From: Anjali Kulkarni
Date: Fri Oct 11 2024 - 20:46:32 EST


Add a new type PROC_CN_MCAST_NOTIFY to proc connector API, which allows a
thread to notify the kernel that it has exited abnormally. Thread can also
send the exit status code it wants returned in the notification with it.
Exiting thread can call this either when it wants to call pthread_exit()
with non-zero value or from signal handler.

Add a new file cn_hash.c which implements a hash table storing the exit
codes of abnormally exiting threads, received by the system call above.
The key used for the hash table is the pid of the thread, so when the
thread actually exits, we lookup it's pid in the hash table and retrieve
the exit code sent by user. If the exit code in struct task is 0, we
then replace it with the user supplied non-zero exit code.
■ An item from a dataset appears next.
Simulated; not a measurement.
{"formula": "AgAlSiSe4", "space_group": "I-4", "property": "point defect", "of": {"defect": "Al vacancy"}, "method": {"name": "HSE06 supercell at one k-point, with the atoms held where r²SCAN+rVV10 left them after a search in PBEsol, and corrected for its size", "program": "VASP 6.6.1, with our DFT code for the band gap and the permittivities, and pydefect 0.10.1 for the correction", "known_error": "This sort of defect wasn't checked systematically, but donors' levels deeper than 0.1 eV were 0.3 eV from measured ones on average, and anion vacancies' 0.5 eV; it binds localised holes less deeply than our study in r²SCAN, by up to 2 eV in the widest gaps."}, "notes": ["Charges from +3 to −3 were calculated, in a supercell of 56 atoms whose images lie 11.5 Å apart. There, at one mean-value k-point, away from Γ, VASP relaxed 43 defect structures with PBEsol, and then, with r²SCAN+rVV10, the best at each charge that the defect held. A relaxation stops, often at its first step in the second functional, once it is predicted to gain under 4 meV more in the first or 8 meV in the second, and that gain is counted. One that runs out of steps may have up to 50 meV left. The size correction (after Kumagai and Oba) uses a static permittivity of 8.5 to 8.7 by axis.", "The remaining notes are on the crystal's structure and ground state.", "r²SCAN+rVV10 puts Cu's and Ag's filled d levels too high, so such a compound's gap is typically 0.6 to 1.1 eV too narrow, and can close."], "caution": "Some of these results are doubtful; see the notes after them.", "values": {"stable_charges": null, "transition_levels": null}, "structure": {"cell": {"a": 5.766, "c": 10.184}, "sites": [["Ag", "2a", 0, 0, 0], ["Al", "2c", 0, 0.5, 0.25], ["Si", "2b", 0, 0, 0.5], ["Se", "8g", 0.2166, 0.2304, 0.6354]], "relaxed_in": "r²SCAN+rVV10", "starting_structure": "a guess, made by putting other elements into a structure that a learned potential had relaxed, and scaling its cell"}, "ground_state": {"method": "r²SCAN+rVV10", "program": "our DFT code", "energy_above_hull_meV_per_atom": 0, "magnetic_order": "none"}, "notes_on_the_results": {"notes": ["VASP then ran HSE06 on eight of the defect's structures and on the perfect cell, with the atoms held. Those are the states that were stable in r²SCAN or might become so, and the hybrid hasn't tested any other charge. The valence-band top is the perfect cell's highest level, moved by r²SCAN's step from its k-point to the true top, and the gap of 2.9 eV is HSE06's by our DFT code.", "Its levels in HSE06 aren't settled, since not every run finished soundly.", "Counting from the valence-band top, the study from r²SCAN+rVV10's energies, in the same gap, has (+2/+1) at 0.30 eV; (+1/−1) at 0.43 eV; (−1/−2) unsettled at 1.41 eV; (−2/−3) at 1.75 eV. That study's energy at a charge of −2 isn't plain r²SCAN's, whose self-interaction tends to spread a carrier. The trapped hole's energy is taken from its orbital, as calculated in the same structure without that carrier.", "These further numbers aren't settled. By HSE06's own states, at +3, +2, +1, −1, −2 and −3, (+2/+1) lies 0.26 eV above the valence-band top, (+1/−1) lies 0.46 eV above the valence-band top, (−1/−2) lies 1.30 eV below the conduction-band bottom and (−2/−3) lies 1.22 eV below the conduction-band bottom."]}, "run_times": {"this_property": ["Our DFT code, r²SCAN single point, 2 runs (7 atoms): 13 s (245 k-points) and 14 s (4×4×4 k-mesh) on 4 vCPUs (AMD EPYC).", "Our DFT code, r²SCAN single point with band energies, 2 runs (7 atoms, 4×4×4 k-mesh): 12 s (bands at 19 k-points) and 20 s (bands at 63 k-points) on 4 vCPUs (AMD EPYC).", "Our DFT code, HSE06 single point with band energies (7 atoms, 4×4×4 k-mesh, bands at 4 k-points): 25 s on 16 vCPUs (AMD EPYC).", "Our DFT code, r²SCAN single point with band energies (7 atoms, 5×5×5 k-mesh, bands at 4 k-points): 6 s on 4 vCPUs (AMD EPYC).", "Our DFT code, r²SCAN DFPT Γ-point phonons, permittivity and Born charges with their ground state (7 atoms, 5×5×5 k-mesh, further k-points of its own for the field's response): 29 s on 16 vCPUs (Intel Xeon).", "pydefect, finite-size charge corrections, 63 runs: 2 to 4 s each on 4 vCPUs (Intel Xeon), summing to 2.3 min.", "Its runs, timed or not, include those on the perfect crystal, and the semilocal search for the defect's structures."]}}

cn_hash.c implements the hash table add, delete, lookup operations.
mutex_lock() and mutex_unlock() operations are used to safeguard the
integrity of the hash table while adding or deleting elements.
connector.c has the API calls, called from cn_proc.c, as well as calls
to allocate, initialize and free the hash table.

Add a new flag in PF_* flags of task_struct - EXIT_NOTIFY. This flag is
set when user sends the exit code via PROC_CN_MCAST_NOTIFY. While
exiting, this flag is checked and the hash table add or delete calls
are only made if this flag is set.

A refcount field hrefcnt is added in struct cn_hash_dev, to keep track
of number of threads which have added an entry in hash table. Before
freeing the struct cn_hash_dev, this value must be 0.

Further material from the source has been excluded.